§ Work instruction 1:
Decide whether each statement agrees with the text on statutes of limitations. Answer yes or no and quote the deciding words exactly.
(a) The society which adopted the Constitution saw statutes of limitations as procedural restrictions.
(b) According to Chancellor Kent, the period that bars stale demands is outside the discretion of individual governments.
(c) The petitioner was able to sustain the contention about the original understanding of the Full Faith and Credit Clause.
§ Work instruction 2: List, in order of appearance, every number in the text on statutes of limitations that is written in figures with at least three digits, treating the two ends of a page range as separate numbers.
§ Work instruction 3:
Use the text on statutes of limitations to answer these questions.
(a) What is the title of the work by Chancellor Kent that is described as "landmark"?
(b) Which two competing substantive values does a statute of limitations balance, according to the petitioner?
(c) Which case is cited for the holding that statutes of limitations are substantive?

§ Given text:
━━━━━━

The historical record shows conclusively, we think, that the society which adopted the Constitution did not regard statutes of limitations as substantive provisions, akin to the rules governing the validity and effect of contracts, but rather as procedural restrictions fashioned by each jurisdiction for its own courts. As Chancellor Kent explained in his landmark work, 2 J. Kent, Commentaries on American Law 462-463 (2d ed. 1832): “The period sufficient to constitute a bar to the litigation of sta[l]e demands, is a question of municipal policy and regulation, and one which belongs to the discretion of every government, consulting its own interest and convenience.”
Unable to sustain the contention that under the original understanding of the Full Faith and Credit Clause statutes of limitations would have been considered substantive, petitioner argues that we should apply the modern understanding that they are so. It is now agreed, petitioner argues, that the primary function of a statute of limitations is to balance the competing substantive values of repose and vindication of the underlying right; and we should apply that understanding here, as we have applied it in the area of choice of law for purposes of federal diversity jurisdiction, where we have held that statutes of limitations are substantive, see Guaranty Trust Co. v. York, 326 U. S. 99 (1945).

━━━━━━

§ Supplied data:
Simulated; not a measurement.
{"formula": "CuCrS2", "space_group": "R3m", "property": "spontaneous polarisation and its reversal", "method": {"name": "r²SCAN, by the Berry phase along a path from a relaxed non-polar structure, at 0 K", "program": "The DFT code, with our own scripts for that structure, the path, the branch and the barrier", "known_error": "In our tests on 22 ferroelectric phases, the polarisation at 0 K was typically 28% from the one measured at finite temperature and usually too high, by half or more in all five with barriers under 5 meV per atom. At worst it was 6.6 times the measured one in SrBi₂Ta₂O₉ and 3.5 times in Sn₂P₂S₆, or 1.9 and 2.3 times other published values, which we took up only after seeing those misses. No measurement tests the barrier or the field."}, "notes": ["The polarisation by this route is the change from the reference, a non-polar structure halfway to the reversed crystal, on the one branch that the Berry phase follows over 10 points of a path from there to the crystal, which are interpolated and not relaxed. It is the charge that this route carries, and one that moves other atoms, or turns whole molecules, can give another size or the opposite sign.", "The reference was relaxed with its symmetry held, and is given with its own axes, origin and order of sites.", "The remaining notes are on the crystal's structure and ground state.", "r²SCAN can choose the wrong magnetic order, or give one to a crystal that really has none."], "caution": "Some of these results are doubtful; see the notes after them.", "values": {"spontaneous_polarisation_μC_per_cm2": null, "switching_barrier_upper_bound_meV_per_atom": 160, "polar_well_depth_upper_bound_meV_per_atom": 35.4, "ideal_switching_field_upper_bound_MV_per_cm": null, "polarisation_by_this_route_μC_per_cm2": 23.2, "its_components_along_the_axes_μC_per_cm2": {"c": 23.2}, "quanta_between_branches_μC_per_cm2": {"c": 450}, "shifts_along_the_polarisation_Å": {"Cu": 0.48, "Cr": 0.11, "S1": -0.2, "S2": 0.2}, "reference_band_gap_eV": 1.23, "reference_energy_above_the_crystal_meV_per_atom": 35.4, "reference_structure": {"space_group": "R-3m", "cell": {"a": 3.54, "c": 20.388}, "sites": [["Cu", "3a", 0, 0, 0], ["Cr", "3b", 0, 0, 0.5], ["S", "6c", 0, 0, 0.1043]]}}, "structure": {"cell": {"a": 3.513, "c": 18.343}, "sites": [["Cu", "3a", 0, 0, 0], ["Cr", "3a", 0, 0, 0.1466], ["S", "3a", 0, 0, 0.4007], ["S", "3a", 0, 0, 0.8807]], "relaxed_in": "r²SCAN", "starting_structure": "a measured one from the Crystallography Open Database"}, "ground_state": {"method": "r²SCAN", "program": "dft", "energy_above_hull_meV_per_atom": 10, "magnetic_order": "antiferromagnetic"}, "notes_on_the_results": {"notes": ["The polarisation is given as this route's and not as the crystal's, since the route carries so little charge for its barrier that a field is unlikely to drive it.", "The shifts of the crystal's sites run from the reference to the crystal, and are measured from the mean of the S atoms. The largest shift in any direction is 1.12 Å, of Cu.", "The path has a hump, 46% of the way from the crystal to the reference. It may be far smaller or absent on a better path, and another route could be easier. Without the hump, the barrier would be the reference's own height.", "No switching field is given, since that needs a clear barrier, and a polarisation that is sizeable and grows steadily all along the path.", "The path has a gap at every point that was calculated.", "The remaining notes are on the crystal's structure and ground state.", "Learned potentials relaxed some other structures of this formula and put them higher, and DFT didn't calculate them, so one may still be lower.", "Without a U, the gap in r²SCAN of a compound with moments on an open d shell can be several times too narrow."]}, "run_times": {"this_property": ["r²SCAN relaxation, 3 runs (8 atoms, spin-polarised): from 28 s (288 k-points, 3 steps) to 69 s (128 k-points, 16 steps) on 16 vCPUs, summing to 2.1 min.", "r²SCAN single point with band energies, 3 runs (8 atoms, 288 k-points, spin-polarised): from 15 s (bands at 113 k-points) to 20 s (bands at 52 k-points) on 16 vCPUs (AMD EPYC), summing to 51 s.", "r²SCAN single point with Berry-phase polarisation, 11 runs (8 atoms, 7×7×7 k-mesh, spin-polarised): 31 to 78 s each on 16 vCPUs, summing to 10 min.", "r²SCAN single point with Berry-phase polarisation (8 atoms, 7×7×7 k-mesh, spin-polarised): 45 s on 4 vCPUs (AMD EPYC).", "Together these used 3.5 vCPU-hours."]}}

━━━━━━

§ Task response 1:
(a) Yes: "procedural restrictions fashioned by each jurisdiction for its own courts"
(b) No: "one which belongs to the discretion of every government"
(c) No: "Unable to sustain the contention"

§ Task response 2:
- 462
- 463
- 1832
- 326
- 1945

§ Task response 3:
(a) Commentaries on American Law
(b) Repose and vindication of the underlying right
(c) Guaranty Trust Co. v. York, 326 U. S. 99 (1945)